Clustering is an important and popular machine learning tool used to find clusters of items in a data set that are similar to one another.

Clustering is an important and popular machine learning tool used to find clusters of items in a data set that are similar to one another. The goal of clustering is to create clusters with a high number of objects that are similar. Similar to classification, clustering segments the data. However, in clustering, the categorical groups are not defined.

Clustering data into related groupings has many useful applications. If you already know how many clusters your data contains, the K-means algorithm may be sufficient to train your model and use that model to predict cluster membership for new data points.

However, in the more common case, you do not know before analyzing the data how many clusters it contains. In these cases, the Bisecting k-means algorithm is much more effective at finding the correct clusters in your data.

Both k-means and bisecting k-means predict the clusters for a given data set. A model trained using either algorithm can then be used to predict the cluster to which new data points are assigned.

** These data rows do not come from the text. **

Computed values

formula & symmetry & system & theory & remark & result \\
\hline
La2Ir2Cu & C2/m & neutral Cu-on-Ir antisite, 30-atom cell & HISS & - & density of states within about 0.4 eV of the Fermi energy 0.458 states/eV per atom \\
PdIn2 & I4/mcm & neutral N interstitial, 24-atom cell & DFT-PBEsol & - & density of states within about 0.4 eV of the Fermi energy 0.391 states/eV per atom \\
hexagonal Hf$_4$ZnInC$_2$ (hafnium zinc indium carbide) & P$\bar{6}$m2, no. 187 & Ge at the In position, 1/4 substitution & r2SCAN+SOC & - & density of states within about 0.4 eV of the Fermi energy 0.419 states/eV per atom \\
orthorhombic Y$_4$AlS$_3$ (yttrium aluminum sulfide) & Cmmm, no. 65 & P at the S position (site 2 of 2), 1/12 substitution & DFT-r2SCAN & - & density of states within about 0.4 eV of the Fermi energy 0.319 states/eV per atom \\
triclinic Hf$_3$Ni$_7$ intermetallic & P$\bar{1}$, no. 2 & Ti at the Hf position (12-fold site), doped with 8.33% titanium & DFT-r2SCAN & - & density of states within about 0.4 eV of the Fermi energy 0.653 states/eV per atom \\
cubic CuMn$_2$Se$_4$ (copper manganese selenide) & Fd$\bar{3}$m, no. 227 & - & DFT-r2SCAN & - & density of states within about 0.4 eV of the Fermi energy 0.382 states/eV per atom; spin polarisation in the vicinity of the Fermi level 88.30 %; largest single-site spin moment (m$_{max}$) 3.848 μ_B \\
HfZr4TiN6 & P3m1 & - & HISS+SOC & - & density of states within about 0.4 eV of the Fermi energy 0.275 states/eV per atom \\
ZrPt4Hg4 & I4/mmm & - & DFT-r2SCAN & - & density of states within about 0.4 eV of the Fermi energy 0.594 states/eV per atom \\
monoclinic Li$_2$HgHF$_6$ & C2/m, no. 12 & neutral interstitial Li, simulation box of 30 atoms & r2SCAN+SOC & - & density of states within about 0.4 eV of the Fermi energy 0.208 states/eV per atom \\
trigonal Ir$_3$Si$_2$ (iridium silicide) & P$\bar{3}$m1, no. 164 & - & DFT (LDA) & - & density of states within about 0.4 eV of the Fermi energy 0.206 states/eV per atom \\
La3B4 & Immm & - & DFT-PBEsol & - & density of states within about 0.4 eV of the Fermi energy 0.698 states/eV per atom \\
rhombohedral Ni$_3$InSnSe$_2$ (nickel indium tin selenide) & R$\bar{3}$m, no. 166 & neutral missing Sn atom, simulation box of 28 atoms & HISS & - & density of states within about 0.4 eV of the Fermi energy 0.305 states/eV per atom \\
monoclinic HfZr$_3$S$_6$ (hafnium zirconium sulfide) & C2/m, no. 12 & - & GFN1-xTB (tight binding) & - & density of states within about 0.4 eV of the Fermi energy 1.962 states/eV per atom \\
rhombohedral YAgAl$_4$Ge$_2$ (yttrium silver aluminum germanide) & R$\bar{3}$m, no. 166 & Cu at the Ag position, 1/4 substitution & EV93 & - & density of states within about 0.4 eV of the Fermi energy 0.229 states/eV per atom \\
orthorhombic Zr$_3$Ni intermetallic & Cmcm, no. 63 & Cu at the Ni position, 1/6 substitution & DFT-r2SCAN & - & density of states within about 0.4 eV of the Fermi energy 1.047 states/eV per atom \\
B2 IrAl & - & Sc at the Ir position, doped with 3.12% scandium & DFT-PBEsol & - & density of states within about 0.4 eV of the Fermi energy 0.377 states/eV per atom \\
tetragonal ScNi$_2$Zn intermetallic & P4/mmm, no. 123 & neutral Zn antisite on the Ni site, simulation box of 32 atoms & DFT (LDA) & - & density of states within about 0.4 eV of the Fermi energy 0.475 states/eV per atom \\
Ti2NbGe2 & P4/mbm & neutral Ge vacancy, 40-atom cell & AM05 & - & density of states within about 0.4 eV of the Fermi energy 0.654 states/eV per atom \\
B2 NiMn & Pm-3m & Cu substituting for Mn, 1 in 16 & DFT-PBEsol & - & density of states within about 0.4 eV of the Fermi energy 0.763 states/eV per atom; spin polarisation in the vicinity of the Fermi level -35.34 %; total magnetization of the cell 64.84 μ_B; largest single-site spin moment (m$_{max}$) 3.420 μ_B \\
cubic IrSn$_2$ intermetallic & Fm$\bar{3}$m, no. 225 & Zr at the Ir position, 1/8 substitution & DFT-HSE06 & - & density of states within about 0.4 eV of the Fermi energy 0.331 states/eV per atom \\
hexagonal Mg$_2$Sc$_3$Pd$_3$ intermetallic & P6$_3$/mcm, no. 193 & neutral Pd antisite on the Sc site, simulation box of 32 atoms & DFT-HSE06 & - & density of states within about 0.4 eV of the Fermi energy 0.545 states/eV per atom \\
La2TiRh4Si3 & C222 & Al substituting for Si (5-fold site), 1 in 9 & DFT-PBEsol & - & density of states within about 0.4 eV of the Fermi energy 0.688 states/eV per atom \\
orthorhombic NbCoAl intermetallic & Amm2, no. 38 & neutral missing Nb atom (next to 5 Al, 7 Co and 4 Nb), simulation box of 36 atoms & vdW-DF-C09 & - & density of states within about 0.4 eV of the Fermi energy 0.938 states/eV per atom \\
PtCoO$_2$ delafossite & - & Ga at the Pt position, 1/7 substitution & OFR2 & doubtful & density of states within about 0.4 eV of the Fermi energy 0.239 states/eV per atom \\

Clustering can be used to find anomalies in data and find natural groups of data. For example, you can use clustering to analyze a geographical region and determine which areas of that region are most likely to be hit by an earthquake. For a complete example, see Earthquake Cluster Analysis Using the KMeans Approach.

In Vertica, clustering is computed based on Euclidean distance. Through this computation, data points are assigned to the cluster with the nearest center.